1. For any variable, struct, array, etc., that is declared outside of any function, the item is automatically initialized with zero value(s).

2. For variables, structs, array, etc. initialized inside a function, they are not automatically initialized unless they are declared static Static variables are initialized with zero values. Non-static variables can be initialized when they are declared by giving an initializer list (a comma-separated list of values enclosed in {} braces). If you give an initializer list and if the number of items in the initializer list is smaller than the number of elements in an array, the remaining elements of the array are initialized with zero values. If you do not give an initializer list for non-static variables, the contents are undefined. (Can be anything the compiler/linker/loader wants to put there, or even could be whatever was in that memory location from some previous use. Undefined is undefined.)

Regards,

Dave

Thanks Dave. The reason that I posted this is to get some comments before I put this part in a project that I have 1,600 lines of code already. Just making sure I'm not doing anything stupid. If this doesn't allocate the space then I would be accessing that will be allocated to other variables and mess up the SRAM.

liudr,

I haven't checked this with a compiler, but I think that since you didn't typedef the union, your struct would have to be like this:

typedef struct {
  union four_bytes time;
  union four_bytes value;
} entry;

Other than that, everything looks good to me.

Regards,

-Mike

@Mike Murdock

I haven't checked this with a compiler

Well, I have. There is nothing wrong with liudr's code. See Footnote.

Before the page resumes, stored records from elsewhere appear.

Simulation summary

When KBSi2O6 (P212121) is measured, a = 4.704, b = 9.963, c = 10.435 Å (diffraction, on the paper's own axes).
Task: estimate the r2SCAN result for KBSi2O6 (space group P212121, No. 19).
Answer: a-axis length 4.705 Å, cell length b 9.960 Å, c-axis length 10.45 Å, ρ_calc 2.742 g/cm3, mean nearest-neighbour distance 1.649 Å and d_min(K–first shell) 2.679 Å

Q: What does PBEsol give for beta-molybdenum digermanide (space group I4/mmm, No. 139) (remark: without LO-TO splitting)?
A: The highest Γ-point phonon frequency is 277 cm-1.

Task: estimate the PET-MAD-S 1.6 (machine-learned potential) result for β-gallium(III) selenide (space group Cc, No. 9) (-1.5% equibiaxial strain in (100), other strain components zero).
Answer: E_strained − E_unstrained 3.310 meV/atom and average in-plane normal stress (+ tensile, − compressive) -1.463 GPa

Task: estimate the PET-MAD-S 1.6 (machine-learned potential) result for Ge2Si (space group P3m1, No. 156) (under uniaxial strain of -1.5% in the [11-20] direction).
Answer: volume per atom 21.7 Å^3/atom

Q: What does PET-MAD-S 1.6+D3(BJ) (machine-learned potential) give for Ga3AlAsSb3 (space group R3m) (-1.5% biaxial strain in the (0001) plane)?
A: The E_strained − E_unstrained is 4.823 meV/atom and the average in-plane normal stress (+ tensile, − compressive) is -1.993 GPa.

Task: estimate the PBEsol result for YInN2 (space group P3m1, No. 156).
Answer: me* 0.12 m_e

Q: What does PBEsol give for InTlNSb (space group P3m1, No. 156)?
A: The DOS(EF) is 0.433 states/eV per atom.

Experimentally, unstrained MnAu2 (tetragonal, I4/mmm) has a = 3.369, c = 8.756 Å.
Q: What does PBEsol give for MnAu2 (space group I4/mmm, No. 139) (-1.5% (001) biaxial strain) (remark: doubtful)?
A: The c-axis length is 8.877 Å and the largest Mn–ligand distance in the first coordination shell is 3.026 Å.

Q: What does HSE06 give for HgZn2Sn3P6 (space group P-4m2, No. 115) (-3% (001) biaxial strain)?
A: The theoretical energy band gap is 0.90 eV.

Task: estimate the PET-OMat-S (machine-learned potential) result for MoReCo2P2 (space group Pmn21, No. 31) (remark: without LO-TO splitting).
Answer: highest Γ-point phonon frequency 435 cm-1

Task: estimate the PET-OMAD-S (machine-learned potential) result for Cs2PbSnI6 (space group P4/mmm, No. 123).
Answer: formation energy from the elements -1.10 eV per atom

Task: estimate the r2SCAN result for AlH3 (space group R-3c) (-2.4% biaxial strain in the (0001) plane, other dimensions held) (remark: without LO-TO splitting).
Answer: highest Γ-point phonon frequency 2080 cm-1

Computed values

free-standing brookite TiO$_{2}$(001) slab with 6 cation layers, reference cell for hkl: 9.2 × 5.4 × 5.1 Å, adsorbate loading per face: 1 NH$_{3}$ per 50 Å² | PBEsol on r²SCAN+rVV10 geometries (remark: not checked against measurements; these methods wrongly put other TiO2 phases below rutile) | energy relative to the bulk rutile (P42/mnm) phase and free NH3 at 0 K: 144.1 meV per cation | energy of the crystal that it was cut from relative to the bulk rutile (P42/mnm) phase: -41.9 meV per cation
DFT results

[SG4] monoclinic Zn₈Ru₃Y₃ (space group C2/m): N(E) within ~0.4 eV of E_F = 0.614 states/eV per atom
[optB88-vdW] Sr3Au2 (space group R-3), Ga substituting for Au, 1 in 12: N(E) within ~0.4 eV of E_F = 0.725 states/eV per atom
[HSE06] orthorhombic SnGe₁₃ (space group Imm2), neutral Geᵢ center, 28-atom cell: N(E) within ~0.4 eV of E_F = 0.237 states/eV per atom
[PBEsol] tetragonal CuY₂Ca (space group P4/mmm): N(E) within ~0.4 eV of E_F = 1.256 states/eV per atom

At the r²SCAN+rVV10 with HSE06 band edges level, C2/c LuNbO4(110) on I4/mmm SrO2(001) shows a valence offset (film less substrate) of -0.599 eV and a conduction offset (film less substrate) of -0.100 eV.

At the r²SCAN+rVV10 level, cubic YH2(110) on rhombohedral GeTe(11-20) (remark: this method failed a lab check: work of separation) shows a work of separation of 1.39 J/m².

At the r²SCAN+rVV10 level, δ-NbN(100) on cubic VN(100), fit 2 shows a work of separation of 1.53 J/m², a shortest distance across of 2.12 Å and a contact potential of -0.492 eV.

According to DFT-r2SCAN, Al3Os4Ta in #229 has a volume of 14 Å³/atom.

The sketch gets turned into a C++ file. Unlike C, in C++ a union specification defines a type without requiring the typedef. I mean, your syntax is not incorrect, but I don't see where it adds value.

Regards,

Dave

Footnote: The original works just fine. However, since it is C++, I would probably use the following for the struct definition instead of the somewhat less elegant typedef:

union four_bytes
{
    long  lval;
    float fval;
    int   ival;
    byte  bval;
};

struct entry
{
    four_bytes time;
    four_bytes value;
};

entry all_entries[10];

And, yes, I have tested it.

Dave,

Thanks for the info. I did not realize that C++ treated struct and union definitions as typedefs.

Regards,

-Mike

Thank you Dave and Mike. My code seems stable at least after some testing now. I'll keep testing it. Almost 1,700 lines of code not. Reaching my personal limit of 2,000.